How do university lecturers’ experiences of being ‘cared for’ impact on the role of academic tutor? How can reflection on this bring new ways of looking at the 21st century student?
What are the implications of this for the design and organisation of tutoring roles and systems? What are the implications of this for the model of attendance universities require?
Sometimes, staff expectations of their students appear to be rooted in the previous experiences of the individual tutor, where the incoming students are compared to some idealised notion of what a student is, was or should be. This may be based to some extent on what the individual tutor has experienced as a successful ‘way of being’ that has been internalised and become part of the tutor persona and informs their interactions with students. If we accept that the primary focus of students on the role is to observe some ‘care’ from their tutor, then we can ask what experience of ‘care’ has the tutor received that either enables or hampers their success as a tutor.

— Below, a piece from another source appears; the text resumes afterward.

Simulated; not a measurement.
{"formula": "SrMoON2", "space_group": "P2_1/c", "property": "relaxed structure and formation energy", "method": {"name": "r²SCAN", "program": "dft", "known_error": "On compounds other than oxides and halides in our tests, it missed measured formation enthalpies by 0.06 eV per atom and volumes by 1.6% on average. Its competing phases and elements may have used any of our builds. Put on one zero, their energies agreed within 0.13 meV per atom in nine of ten, but about one magnetic run in fifty ended in another state."}, "notes": ["The hull is built from a list of measured and predicted phases of these elements, in the same method. Most of those were relaxed by a learned potential and then loosely by DFT, which in a few left the potential's cell as it was.", "In our tests the cohesive energies of 22 transition metals missed by 0.4 eV per atom on average, and a compound carries its elements' errors in proportion.", "A label such as Sr1 counts that element's sites, in the structure's order.", "The formation energy is relative to fcc Sr (ferromagnetic in r²SCAN, unlike the real metal; the moments lower that metal by about 8 meV per Sr atom), bcc Mo, O₂ molecules and N₂ molecules.", "Our list of phases has no other structure of this formula, so none was compared."], "structure": {"cell": {"a": 8.027, "b": 8.225, "c": 11.302, "beta": 135.06}, "sites": [["Sr", "4e", -0.0045, 0.23, 0.5002], ["Sr", "4e", 0.4758, 0.2451, 0.9953], ["Mo", "4e", 0.0373, 0.5263, 0.2803], ["Mo", "4e", 0.4833, 0.0208, 0.2622], ["O", "4e", 0.2467, 0.0255, 0.755], ["O", "4e", 0.2405, 0.0367, 0.5076], ["N", "4e", 0.0369, 0.7418, 0.2734], ["N", "4e", 0.2647, 0.004, 0.2671], ["N", "4e", 0.2413, 0.0123, 0.002], ["N", "4e", 0.4702, 0.7334, 0.2274]], "relaxed_in": "r²SCAN", "before_relaxation": {"source": "a calculated one from the Open Quantum Materials Database", "space_group": "P2_1/c", "cell": {"a": 8.011, "b": 8.176, "c": 11.324, "beta": 134.73}, "sites": [["Sr", "4e", 0.0012, 0.2348, 0.4992], ["Sr", "4e", 0.4791, 0.2488, 0.9923], ["Mo", "4e", 0.0387, 0.5242, 0.2794], ["Mo", "4e", 0.4851, 0.0198, 0.2601], ["O", "4e", 0.238, 0.0371, 0.7433], ["O", "4e", 0.2515, 0.0392, 0.5048], ["N", "4e", 0.0477, 0.7442, 0.2743], ["N", "4e", 0.2503, 0.0131, 0.2524], ["N", "4e", 0.2542, 0.0142, 0.0023], ["N", "4e", 0.4583, 0.7357, 0.2257]]}}, "values": {"formation_energy_eV_per_atom": -1.465, "energy_above_hull_meV_per_atom": 6, "cohesive_energy_eV_per_atom": 5.43, "band_gap_eV": 0.84, "gap_is_direct": true, "least_direct_gap_eV": 0.84, "density_g_per_cm3": 5.74, "volume_Å3_per_atom": 13.18, "magnetic_order": "none", "dimensions_of_bonding": 3, "is_polar": false, "nearest_neighbours_Å": {"Mo–N": 1.77, "Mo–O": 1.93, "Sr–O": 2.48}, "neighbours": {"Sr1": "4 O at 2.48 to 2.93 Å and 8 N at 2.64 to 3.10 Å [SrO₄N₈ cuboctahedron]", "Sr2": "3 O (1 at 2.64, 1 at 2.68 and 1 at 3.00 Å) and 8 N at 2.72 to 3.09 Å [1 more O at 3.32 Å]", "Mo1 and Mo2": "4 N (2 at 1.77 to 1.80, 1 at 2.08 to 2.09 and 1 at 2.39 Å) and 2 O (1 at 1.93 to 1.94 and 1 at 2.30 to 2.34 Å) [MoN₄O₂ octahedron, uneven bonds, angles 76 to 104°]", "O1": "2 Mo at 1.94 and 2.34 Å (158° apart) and 4 Sr (2 at 2.64, 1 at 2.93 and 1 at 3.00 Å)", "O2": "2 Mo at 1.93 and 2.30 Å and 3 Sr (1 at 2.48, 1 at 2.68 and 1 at 2.86 Å)", "N1 and N4": "2 Mo (1 at 1.77 and 1 at 2.39 Å) (169 to 170° apart) and 4 Sr at 2.64 to 3.05 Å", "N2 and N3": "2 Mo (1 at 1.80 and 1 at 2.08 to 2.09 Å) (165 to 172° apart) and 4 Sr at 2.72 to 3.10 Å"}, "shortest_distances_of_other_pairs_Å": {"Sr–Mo": 3.3, "Sr–Sr": 3.79, "Mo–Mo": 3.85}, "lowest_mixture_of_other_formulas": [{"formula": "SrMoO2N", "space_group": "Pmma", "share_of_atoms": 0.5, "formation_energy_eV_per_atom": -2.136, "structure_is_from": "our own calculations"}, {"formula": "Sr2Mo2N5", "space_group": "Pmm2", "share_of_atoms": 0.45, "formation_energy_eV_per_atom": -0.892, "structure_is_by_analogy": true}, {"formula": "N2", "space_group": "Pa-3", "share_of_atoms": 0.05, "formation_energy_eV_per_atom": -0.016, "structure_is_from": "the Materials Project"}], "energy_above_that_mixture_meV_per_atom": 6}, "notes_on_the_results": {"notes": ["DFT reaches this structure both by itself and after a learned potential has taken the relaxation's first steps. No distortion of lower symmetry was looked for, except any that an order of spins or orbitals brings, so the crystal may be unstable against one.", "Through its 4 O and 8 N, Sr1 shares faces with 6 Sr and 8 Mo, and corners with 11 Sr. Through its 3 O and 8 N, Sr2 shares faces with 5 Sr and 6 Mo, edges with 1 Sr and 2 Mo, and corners with 11 Sr. Through its 2 O and 4 N, each Mo shares faces with 7 Sr, an edge with 1 Sr, and corners with 6 Mo (Mo–N/O–Mo 158 to 172°).", "No moments survive from a start with parallel spins.", "The band gap is direct, at Γ.", "At its size, the gap in r²SCAN is typically 20 to 40% too narrow, by our tests, and can be under half the real one."]}, "run_times": {"relaxation_and_ground_state": ["The learned potential PET-MAD, first guess at the structure, which DFT may not use (40 atoms): 11 s on 4 vCPUs (AMD EPYC).", "r²SCAN single point, 5 runs (40 atoms): from 16 s to 51 s (both of those: 128 k-points) on 16 vCPUs, summing to 2.6 min.", "r²SCAN relaxation, 2 runs (40 atoms): 10 s (3×3×3 k-mesh, 8 steps) and 74 s (36 k-points, 12 steps) on 16 vCPUs.", "r²SCAN single point with band energies, 2 runs (40 atoms, 48 k-points): 28 s (bands at 11 k-points) and 57 s (bands at 111 k-points) on 16 vCPUs (Intel Xeon).", "Together these used 87 vCPU-minutes."]}}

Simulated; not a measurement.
{"formula": "Y3Mg9Pd2", "space_group": "Immm", "property": "relaxed structure and formation energy", "method": {"name": "r²SCAN", "program": "dft", "known_error": "On alloys and other crystals with few anions or none in our tests, it missed measured formation enthalpies by 0.05 eV per atom and volumes by 1.5% on average. Its competing phases and elements may have used any of our builds. Put on one zero, their energies agreed within 0.13 meV per atom in nine of ten, but about one magnetic run in fifty ended in another state."}, "notes": ["A learned potential took the relaxation's first steps, and DFT finished it. No distortion of lower symmetry was looked for, except any that an order of spins or orbitals brings, so the crystal may be unstable against one.", "The hull is built from a list of measured and predicted phases of these elements, in the same method. Most of those were relaxed by a learned potential and then loosely by DFT, which in a few left the potential's cell as it was.", "In our tests the cohesive energies of 22 transition metals missed by 0.4 eV per atom on average, and a compound carries its elements' errors in proportion.", "The states at the Fermi level are averaged over about 0.1 eV.", "A label such as Y1 counts that element's sites, in the structure's order.", "The formation energy is relative to hcp Y (ferromagnetic in r²SCAN, unlike the real metal; the moments lower that metal by about 40 meV per Y atom), hcp Mg and fcc Pd (ferromagnetic in r²SCAN, unlike the real metal; the moments lower that metal by about 10 meV per Pd atom).", "Our list of phases has no other structure of this formula, so none was compared."], "values": {"formation_energy_eV_per_atom": -0.242, "energy_above_hull_meV_per_atom": 94, "cohesive_energy_eV_per_atom": 2.81, "band_gap_eV": 0.0, "states_at_fermi_level_per_eV_per_atom": 0.77, "unenhanced_sommerfeld_coefficient_mJ_per_K2_per_mol_of_atoms": 1.82, "density_g_per_cm3": 3.61, "volume_Å3_per_atom": 22.95, "magnetic_order": "none", "dimensions_of_bonding": 3, "is_polar": false, "nearest_neighbours_Å": {"Mg–Pd": 2.77, "Mg–Mg": 2.87, "Y–Pd": 2.94, "Y–Mg": 3.28}, "neighbours": {"Y1": "12 Mg (8 at 3.28 and 4 at 3.39 Å) and 2 Y at 3.65 Å", "Y2": "2 Pd at 2.94 Å (68° apart), 12 Mg at 3.46 to 3.63 Å and 1 Y at 3.65 Å", "Mg1": "4 Mg at 2.87 Å, 4 Pd at 2.95 Å and 4 Y at 3.46 Å", "Mg2": "5 Mg at 2.87 to 3.18 Å, 2 Pd at 3.02 Å and 4 Y (1 at 3.39, 2 at 3.53 and 1 at 3.63 Å)", "Mg3": "1 Pd at 2.77 Å, 5 Mg at 2.88 to 3.20 Å and 4 Y (2 at 3.28 and 2 at 3.52 Å)", "Pd": "8 Mg (2 at 2.77, 2 at 2.95 and 4 at 3.02 Å), 2 Y at 2.94 Å and 1 Pd at 3.28 Å"}, "lowest_mixture_of_other_formulas": [{"formula": "YMg2Pd", "space_group": "Cmcm", "share_of_atoms": 0.429, "formation_energy_eV_per_atom": -0.532, "structure_is_by_analogy": true}, {"formula": "Y2Mg7", "space_group": "Cmcm", "share_of_atoms": 0.321, "formation_energy_eV_per_atom": -0.092, "structure_is_by_analogy": true}, {"formula": "YMg5Pd", "space_group": "Cmcm", "share_of_atoms": 0.25, "formation_energy_eV_per_atom": -0.316, "structure_is_by_analogy": true}], "energy_above_that_mixture_meV_per_atom": 94}, "structure": {"cell": {"a": 4.908, "b": 10.754, "c": 12.173}, "sites": [["Y", "2a", 0, 0, 0], ["Y", "4i", 0, 0, 0.2998], ["Mg", "2d", 0.5, 0, 0.5], ["Mg", "8l", 0, 0.278, 0.1308], ["Mg", "8l", 0, 0.3626, 0.3686], ["Pd", "4h", 0, 0.1525, 0.5]], "relaxed_in": "r²SCAN", "before_relaxation": {"source": "a calculated one from the Alexandria database", "space_group": "Immm", "cell": {"a": 4.894, "b": 10.845, "c": 12.2}, "sites": [["Y", "2a", 0, 0, 0], ["Y", "4i", 0, 0, 0.2978], ["Mg", "2d", 0.5, 0, 0.5], ["Mg", "8l", 0, 0.2788, 0.1312], ["Mg", "8l", 0, 0.3637, 0.368], ["Pd", "4h", 0, 0.1524, 0.5]]}}, "notes_on_the_results": {"notes": ["No lower state came from starting with parallel spins."]}, "run_times": {"relaxation_and_ground_state": ["The learned potential PET-MAD, first guess at the structure, which DFT may not use (14 atoms): 14 s on 4 vCPUs (AMD EPYC).", "r²SCAN single point, 2 runs (14 atoms): 24 s (135 k-points, light settings) and 55 s (45 k-points, spin-polarised) on 4 vCPUs (Intel Xeon).", "r²SCAN single point, 3 runs (14 atoms): from 9 s (320 k-points) to 16 s (135 k-points, spin-polarised, light settings) on 16 vCPUs (AMD EPYC), summing to 34 s.", "r²SCAN relaxation (14 atoms, 135 k-points, 6 steps): 11 s on 16 vCPUs (AMD EPYC).", "r²SCAN single point with band energies (14 atoms, 144 k-points, bands at 114 k-points): 12 s on 16 vCPUs (AMD EPYC).", "Together these used 21 vCPU-minutes."]}}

We propose a co-designed iterative development of a staff training session for tutoring/advising which encourages staff to reflect on their own experiences of being tutored. We ask the questions:
- What is this idealised notion of what a student ‘should’ take from a university experience? Where does this notion come from?
- What is the staff experience of being tutored and tutoring and how does this feed into their own practice of care?
- Is this notion of care affected by the way central services support is provided?
- How can self- awareness especially re: tutoring take into account new ways of studying and acknowledge and empathise with contemporary realities for students?